Oswald and the Star-Chaser (#1 – 2) – Tommy Kulik, Tyler Villano Maron

2 out of 5

A promising, pretty book that suffers from “did the story start yet?” syndrome.

From its quirky title to the fun character designs and its solid sense of humor, Oswald and the Star-Chaser has the makings of a book to watch – an indie up-and-comer with eagerness spilling over its pages. And it’s not that it isn’t that, but over two issues, I couldn’t really find an aspect that got to the critical mass of spilling over, rather leaving things at a simmer. There are some pacing problems affecting that overall, leading to a story structure in which the tone and direction isn’t really clear, also unfortunately impacted by some dialogue / art mistimings.

Oswald’s first issue kicks off with some great beats: noir sci-fi panels of a hooded figure, menacingly approaching “The Crabs Claw” bar, revealed as the red-headed, cherubic looking titular Oswald Bretters. His annoucnement of being a space knight is met by exactly zero fanfare, with a smash-cut to a two page story-book style narrative on an overthrow star king and the Space Knights left behind to defend his kingdom. Ace stuff, and I dig colorist Simon Robins’ synthwave color vibes running up against artist Tom Hoskisson’s Star Wars-style weighty tech designs, with Oswald wearing what legit looks like a suit of armor.

From here, though, the trajectory of the story is not very clear. “save the Star Lands” is a fun, generic goal for the storybook pages, but it seems to be all Oswald has to say as well as he goes about trying to recruit others as Knights – he wants to save the Star Lands. And I do think this is intended to be part of the conflict, highlighting Oswald’s naievty, but Kulik and Maron take a middleground at making Oswald seem either eager or stupid, and the world-building is similarly somewhere between just-for-jokes or trying to build out extra lore, resulting in a space adventure that wants to be a space comedy, or vice versa, with neither definition satisfying in either direction. This is compounded by the other part of the pair: Star-Chaser. Star is a big, bad robot looking person – again, great design, great color – who decides to side with Oswald… because. Because “evil king is bad for business,” and that’s pretty much that. For all other intents and purposes, Star-Chaser seems to hate Oswald, so presumably there’s more to it, but that’s not coded well enough into the pages to lure us in as readers.

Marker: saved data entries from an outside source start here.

Calculated properties

rVV10 gives a free-standing 2D crystal of Br4CdFe (C2/m) (1 layer) an energy of cleavage of 0.27 J m-2.

BLYP gives BiAsO4 (I41/a) a calculated minimum vertical band gap of 3.080 eV.

LDA gives AsIn2O5 (P-1) an electron band mass of 0.60 m₀.

GGA-PBEsol gives the Co2GeSi (1 0 0) surface (P2_1) (4.5 Å film) a ⟨dNN⟩ of 2.322 Å, a slab thickness between the outermost nuclei of 3.092 Å and a minimum interatomic distance of 2.276 Å.

SevenNet-l3i5 (machine-learned potential) gives the GaO3Sc (11-20) surface (R-3) (7.8 Å film) a surface energy of 1.21 J m-2.

PBE+D3(BJ) gives Al_Hg in HgS3Zn2 (P6_3mc) (1 in 6) (remark: doubtful: it includes the strain energy of another functional's geometry) a substitutional energy of -1.44 eV.

GGA-PBE gives the CoMnTi2 (1 1 0) surface (P4/mmm) (4.2 Å film) (remark: doubtful: it includes the strain energy of another functional's geometry) a surface energy of 2.41 J m-2.

GGA-PBEsol predicts that the Co5Ru (1 0 0) surface (C2/m) (6.1 Å film) has a maximum local spin moment of 1.754 Bohr magnetons.

r²SCAN predicts that neutral Te_Se in Al2SeTe (R3m) (28-atom cell) has a calculated maximum gap around the Fermi energy of 1.085 eV and a calculated gap between the highest occupied and lowest unoccupied levels of 1.085 eV.

GGA-PBEsol predicts that Ga_Cd in CdSeTeZn (R3m) (1 in 7) has a substitutional energy of 0.97 eV.

r²SCAN predicts that Ag3AsCa3P2 (P-62m) has an a-axis lattice constant of 7.097 Å, a c-axis lattice parameter of 8.418 Å, a D_calc of 5.252 g/cc, a ⟨dNN⟩ of 2.784 Å and an average distance between As and its 9 nearest neighbours of 2.933 Å.

LDA predicts that a sheet of HfTaSe4 has a N(E) within ~0.4 eV of EF of 0.382 states/eV per atom.

Experimentally, bulk O2Si (amorphous, fused silica) has a band gap of 9.0 eV (298 K). HSE06@PBE predicts that the O2Si (0 1 0) surface (Pna2_1) (14.3 Å film) has a calculated VBM–CBM gap of 5.62 eV.

Experiment gives F2Sr (fluorite, Fm-3m) a surface energy of 0.356 J/m² (controlled cleavage). GGA-PBEsol predicts that the fluorite F2Sr (1 1 0) surface (12.0 Å film) (remark: doubtful: it includes the strain energy of another functional's geometry) has a surface energy of 0.57 J m-2.

GGA-PBEsol predicts that neutral V_Li in HLi (R-3m) (under -2.4% of biaxial strain in the (111) plane, 54-atom cell, H-rich) has a formation energy of 2.19 eV.

r²SCAN gives ZrPtSn (F-43m) an E_form of -1.16 eV/atom.

GGA-PBE gives the wurtzite ClCu (10-10) surface (P6_3mc) (12.9 Å film) (remark: doubtful: it includes the strain energy of another functional's geometry) a surface energy of -0.16 J m-2.

GGA-PBEsol gives the HfSi4Ti (0 1 0) surface (Amm2) (7.2 Å film) a N(E) within ~0.2 eV of EF of 0.662 states/eV per atom.

In experiments on O2Ti (P42/mnm), the volume is 10.39 Å³/atom (diffraction). rigid-ion Morse (force field) gives O2Ti (P3_121) a cell volume per atom of 19.2 Å³ per atom.

HSEsol predicts that Ge2PbS2Se2Sn (P1) (remark: doubtful: it includes the strain energy of another functional's geometry) has a mixing enthalpy with respect to Pm SnGe3Se2S2 and Pm SnPb3Se2S2 of 8.255 meV/atom.

Experimentally, NNb (phase not stated) has a work function of 3.92 eV. r²SCAN+SOC predicts that the WC-type NNb (11-20) surface (P-6m2) (5.9 Å film) has a work function Φ of 4.07 eV.

MACE-MPA-0 (machine-learned potential) predicts that the Al2NbNi (1 0 0) surface (I-4m2) (9.4 Å film) has a surface energy of 1.77 J m-2.

PBE+D3(BJ) gives the (11-20) surface of CdHgBe2S4 (P3m1) (5.6 Å film) an IP of 5.80 eV.

r²SCAN+D3(BJ)-ATM predicts that cementite-type PPd3 has a N(E) within ~0.4 eV of EF of 0.347 states/eV per atom.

The first two issues are then mostly comprised of Star and Oswald traveling about to gather additional knights, with the latter’s eagerness getting the duo into troubles which the former is more capable of resolving. You know the structure of a story like this by heart – odd couple; will come to work together; heavy histories revealed – which is why its tonal aimlessness is especially aimless. And though the book is funny, and the art is engaging, there’s something about the way those elements combine that makes most of the jokes land kinda flat.

The passion is definitely there with Oswald and the Star-Chaser. It feels a few editorial tightening passes away from bringing that closer to the fore, however; in its current state – at least in these two issues – you can definitely sense the potential, but there’re also a few too many roadblocks to appreciating it.

Note: Rebecca Good takes over color for most of issue #2, and opts for a slightly dingier palette that brings out a rougher edged vibe in Hoskisson’s artwork. While Robins’ work looked great, I do think the book “feels” better with a more underplayed visual style.